City Council Holds Hearing on Illegal Short-Term Rentals
On Jan. 20, the City Council’s Housing and Buildings Committee held a hearing to discuss various matters related to short-term apartment rentals, especially those listed through Airbnb, the pioneering home rental service. New York has emerged as Airbnb’s largest market. The company says it has 25,000 active hosts in the city and is waging a perception campaign against the idea that its service is exacerbating the housing shortage in New York. The company argues that that the money guests bring in bolsters local businesses and helps New Yorkers pay their rents, while opponents point to the illegality of Airbnb’s business in creating illegal, unsafe hotels.

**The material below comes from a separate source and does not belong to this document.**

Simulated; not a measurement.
{"formula": "Na2CaOsCl8", "space_group": "P2/m", "property": "magnetic ground state among collinear orders", "method": {"name": "r²SCAN+rVV10", "program": "dft", "known_error": "On insulators without a U in our tests, it told rightly whether a magnet has a net moment or is an antiferromagnet in 124 of 135, missed measured ordered moments by 0.4 μB on average, and gave an order to 9 of 22 that really have none. Its competing phases and elements may have used any of our builds. Put on one zero, their energies agreed within 0.13 meV per atom in nine of ten, but about one magnetic run in fifty ended in another state."}, "notes": ["The moments are spins alone, and a site's is that within a sphere whose radius is about 0.4 of its atom's shortest bond. That holds only a third to three quarters of a 4d or 5d ion's spin.", "A label such as Cl2 counts that element's sites, in the structure's order.", "The values with spin–orbit coupling rest on a further run, with no atom moved and the spins started along c. All the others leave it out.", "Without a U, the gap in r²SCAN+rVV10 of a compound with moments on an open d shell can be several times too narrow.", "With spin–orbit coupling a gap in r²SCAN+rVV10 is usually too narrow, so it needn't be nearer the real one than the gap without.", "The magnetic orders were compared without spin–orbit coupling, which is strong on Os, and can change which is lowest."], "caution": "Some of these results are doubtful; see the notes after them.", "values": {"magnetic_order": "antiferromagnetic", "kind_of_order_is_decided_in_this_method": true, "net_moment_μB_per_formula_unit": 0.0, "site_moments_μB": {"Os": [1.15, -1.15], "Cl2": [0.09, -0.09]}, "with_spin_orbit": {"sizes_of_spin_moments_μB": {"Os": 1.09}}, "without_it_on_the_same_k_points": {"sizes_of_spin_moments_μB": {"Os": 1.15}}, "list_of_orders": [{"order": "the ground state's order (spins opposed in all of the Os–Os pairs at 6.02 Å, all at 6.28 Å and all at 7.91 Å)", "energy_meV_per_magnetic_atom": -6.7}, {"order": "spins opposed in all of the Os–Os pairs at 6.02 Å, all at 6.28 Å and none at 7.91 Å", "energy_meV_per_magnetic_atom": -6.4}, {"order": "spins opposed in none of the Os–Os pairs at 6.02 Å, all at 6.28 Å and all at 7.91 Å", "energy_meV_per_magnetic_atom": -6.4}, {"order": "spins opposed in none of the Os–Os pairs at 6.02 Å, all at 6.28 Å and none at 7.91 Å", "energy_meV_per_magnetic_atom": -6.2}, {"order": "parallel spins", "energy_meV_per_magnetic_atom": 0}]}, "structure": {"cell": {"a": 6.023, "b": 7.914, "c": 6.277, "beta": 90.96}, "sites": [["Na", "2i", 0, 0.2489, 0], ["Ca", "1g", 0.5, 0, 0.5], ["Os", "1h", 0.5, 0.5, 0.5], ["Cl", "2m", 0.2359, 0, 0.1672], ["Cl", "2n", 0.2836, 0.5, 0.1927], ["Cl", "4o", 0.2729, 0.2879, 0.6451]], "relaxed_in": "r²SCAN+rVV10", "starting_structure": "a calculated one from the Alexandria database"}, "ground_state": {"method": "r²SCAN+rVV10", "program": "dft", "energy_above_hull_meV_per_atom": 62}, "notes_on_the_results": {"notes": ["By their coarse meshes of k-points, the list's energies can be several meV off.", "Spins are opposed in all of the Os–Os pairs at 6.02 Å and in all at 6.28 Å. The spins form alternating (1 1 −1) layers, 3.8 Å apart. With its spins parallel, the net moment is 2.00 μB per formula unit, which counts the spin outside the spheres too.", "This is the lowest state found from nine collinear starts. The list's distances and energies, per Os, are from rougher runs with fewer k-points, on the structure relaxed from parallel spins. With the full k-points, and relaxed only where that promised a gain, this state lies 6.7 meV per Os below parallel spins. Relaxing this order promised next to no gain, so its structure is the one to which the parallel start relaxed. The list leaves out further states, from −0.7 up.", "By the formula's charges, its Os has four 5d electrons, and in an octahedron spin–orbit coupling usually leaves such an ion with no moment (J = 0). So the real crystal may well have no moments on Os, and no order of them. In our tests K₂OsBr₆ and Ba₂YIrO₆ kept their moments even with the coupling, though both are really non-magnetic (Warzanowski et al., doi:10.1103/PhysRevB.108.125120, 2023; and Hammerath et al., arXiv:1707.06027, 2017)."]}}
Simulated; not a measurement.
{"formula": "In7GaO12", "space_group": "C2/c", "property": "point defect", "of": {"defect": "Mg on Ga's site"}, "method": {"name": "DD-RSH-CAM supercell at one k-point, with the atoms held where r²SCAN left them after a search in PBEsol, and corrected for its size", "program": "VASP 6.6.1, with our DFT code for the band gap and the permittivities, and pydefect 0.10.1 for the correction", "known_error": "Four deep acceptors' levels were 0.4 to 1.2 eV deeper than measured."}, "notes": ["Charges from +3 to −1 were calculated, in a supercell of 80 atoms whose images lie 10.0 Å apart. There, at one mean-value k-point, away from Γ, VASP relaxed 13 defect structures with PBEsol, and then, with r²SCAN, the best at each charge that the defect held. A relaxation stops, often at its first step in the second functional, once it is predicted to gain under 4 meV more in the first or 8 meV in the second, and that gain is counted. One that runs out of steps may have up to 50 meV left. The size correction (after Kumagai and Oba) uses a static permittivity of 10.8 to 11.0 by axis.", "VASP then ran DD-RSH-CAM on four of the defect's structures and on the perfect cell, with the atoms held. Those are the states that were stable in r²SCAN or might become so, and the hybrid hasn't tested any other charge. The valence-band top is the perfect cell's highest level, moved by r²SCAN's step from its k-point to the true top, and the gap of 3.8 eV is DD-RSH-CAM's by our DFT code. DD-RSH-CAM's share of exact exchange falls from 100% at short range to 23% at long range, which is the inverse of the crystal's electronic permittivity, and is half way between at 0.3 Å.", "This Mg has no valence electron left to give once the defect's charge is −1, so at +1 the further holes are on the host's atoms, some of which may have formed a new bond. Only the nearest neighbours are listed, so longer bonds may be left out.", "The remaining notes are on the crystal's structure and ground state.", "The gap of an oxide of Zn, Cd, In or tetravalent Sn in r²SCAN is often half the real one."], "caution": "Some of these results are doubtful; see the notes after them.", "values": {"host_band_gap_eV": 3.75, "stable_charges": [1, 0, -1], "further_charges_may_be_stable": true, "transition_levels": [{"charges": "+1/0", "above_valence_band_eV": 1.14, "below_conduction_band_eV": 2.61}, {"charges": "0/-1", "above_valence_band_eV": 1.65, "below_conduction_band_eV": 2.1}]}, "structure": {"cell": {"a": 14.171, "b": 10.045, "c": 10.043, "beta": 134.84}, "sites": [["In", "4a", 0, 0, 0], ["In", "4e", 0, 0.2204, 0.25], ["In", "4e", 0, 0.7093, 0.25], ["In", "8f", 0.2148, 0.2512, 0.7178], ["In", "8f", 0.2446, 0.4973, 0.5299], ["Ga", "4b", 0, 0.5, 0], ["O", "8f", 0.0841, 0.3729, 0.4545], ["O", "8f", 0.098, 0.1341, 0.7419], ["O", "8f", 0.1269, 0.3665, 0.0392], ["O", "8f", 0.1336, 0.4155, 0.7617], ["O", "8f", 0.1346, 0.1396, 0.2293], ["O", "8f", 0.1398, 0.0983, 0.5065]], "relaxed_in": "r²SCAN", "starting_structure": "an ordered model of a disordered alloy, made by putting other elements into a structure from the Materials Project or the Crystallography Open Database and relaxing it with the learned potential PET-OMat"}, "ground_state": {"method": "r²SCAN", "program": "our DFT code", "energy_above_hull_meV_per_atom": 19, "magnetic_order": "none"}, "notes_on_the_results": {"notes": ["As the Fermi level rises through the gap, the defect's charge goes from +1 to 0, then −1. (+1/0) lies 1.14 eV above the valence-band top and 2.61 eV below the conduction-band bottom. (0/−1) lies 1.65 eV above the valence-band top and 2.10 eV below the conduction-band bottom.", "Counting from the valence-band top, the study from r²SCAN's energies, in HSE06's gap of 2.7 eV, has (0/−1) at 0.87 eV. That puts (0/−1) 1.79 eV below HSE06's conduction-band bottom. That study's energy at a charge of 0 isn't plain r²SCAN's, whose self-interaction tends to spread a carrier. The trapped hole's energy is taken from its orbital, as calculated in the same structure without that carrier.", "At a charge of −1, it has 6 O at 2.09 to 2.15 Å, where Ga had 6 O at 2.01 to 2.05 Å. At a charge of 0, with one unpaired electron and 72% of the atoms' spin on one O, it has 6 O at 2.05 to 2.15 Å, where Ga had 6 O at 2.01 to 2.05 Å. At a charge of +1, it has 6 O at 1.98 to 2.17 Å, where Ga had 6 O at 2.01 to 2.05 Å, and lies 0.3 Å off the site, and one O atom has moved 0.7 Å off its site.", "At a charge of +1, DD-RSH-CAM leaves a force of 1.8 eV/Å, net of any in the perfect cell, on an atom, so that state might gain up to some tenths of an eV by relaxing. With self-interaction taken out, the study in r²SCAN traps a hole 0.87 eV from the valence-band top, at a charge of 0. Methods can differ by half an eV or more on such a carrier, even on one structure.", "No starting structure put a second hole into the first one's distortion, so a state with two may lie lower than any here, which would deepen its level or add one.", "In the study in r²SCAN, the last hole at a charge of +1 is bound hardly more deeply, if at all, than one that traps itself in the perfect crystal, which gains 0.38 eV with its self-interaction avoided. So it may belong or pass to the host, and that charge may not be stable. In our tests on nine oxides of Zn, Cd or main-group metals, DD-RSH-CAM's gap was always wider than the measured one, by 0.7 eV on average. So this gap may be too wide, and levels may lie nearer one edge or both than is given."]}, "run_times": {"this_property": ["Our DFT code, r²SCAN DFPT permittivity and Born charges with their ground state (40 atoms, 3×3×3 k-mesh, further k-points of its own for the field's response): 5.6 min on 16 vCPUs (AMD EPYC).", "Our DFT code, RPA@r²SCAN dielectric matrix at one q-point with its ground state (40 atoms, 1 k-point, 2,114 empty bands, 100 eV screening cutoff): 70 s on 16 vCPUs (AMD EPYC).", "Our DFT code, DD-RSH-CAM single point (40 atoms, 3×3×3 k-mesh): 3.0 min on 32 vCPUs (AMD EPYC).", "Our DFT code, DD-RSH-CAM's screened stand-in single point with band energies (40 atoms, 3×3×3 k-mesh, bands at 3 k-points): 3.7 min on 32 vCPUs (AMD EPYC).", "Our DFT code, r²SCAN single point (40 atoms, 24 k-points): 13 s on 4 vCPUs (AMD EPYC).", "Our DFT code, HSE06 single point with band energies (40 atoms, 3×3×3 k-mesh, bands at 3 k-points): 5.2 min on 32 vCPUs (AMD EPYC).", "Our DFT code, r²SCAN single point with band energies (40 atoms, 32 k-points, bands at 4 k-points): 14 s on 16 vCPUs (AMD EPYC).", "Our DFT code, r²SCAN DFPT Γ-point phonons, permittivity and Born charges with their ground state (40 atoms, 3×3×3 k-mesh, further k-points of its own for the field's response): 6.8 min on 16 vCPUs (AMD EPYC).", "pydefect, finite-size charge corrections, 21 runs: 2 to 5 s each on 4 vCPUs (AMD EPYC), summing to 54 s.", "Its runs, timed or not, include those on the perfect crystal, and the semilocal search for the defect's structures."]}}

It’s currently illegal in New York to rent out apartments in buildings with three or more units for under 30 days, according to a law passed by the state legislature in 2010. Scrutiny of this industry has increased since the state’s attorney general, Eric T. Schneiderman, released a report in October that said 72 percent of Airbnb listings for entire units from January 2010 through June 2014 ran afoul of this and other codes.
In a letter sent to the City Council preceding the hearing, Airbnb laid out a plan to change that law. “The law should be carefully amended to make it possible for regular people to occasionally share only the home in which they live, while not providing loopholes for illegal hotels to operate,” the company wrote. If the city legalized short-term rentals, Airbnb said, New York stands to gain $65 million in hotel and tourist taxes, which the company would collect on behalf of its hosts.
Airbnb Actions to Root Out Illegal Listings
At the hearing, the council did not take kindly to this proposal. In some of the most poignant exchanges, Council members Helen Rosenthal and Jumaane Williams, the committee’s chairman, interrogated David Hantman, the global head of public policy for Airbnb, about what actions the company takes to find and eliminate illegal listings on its site.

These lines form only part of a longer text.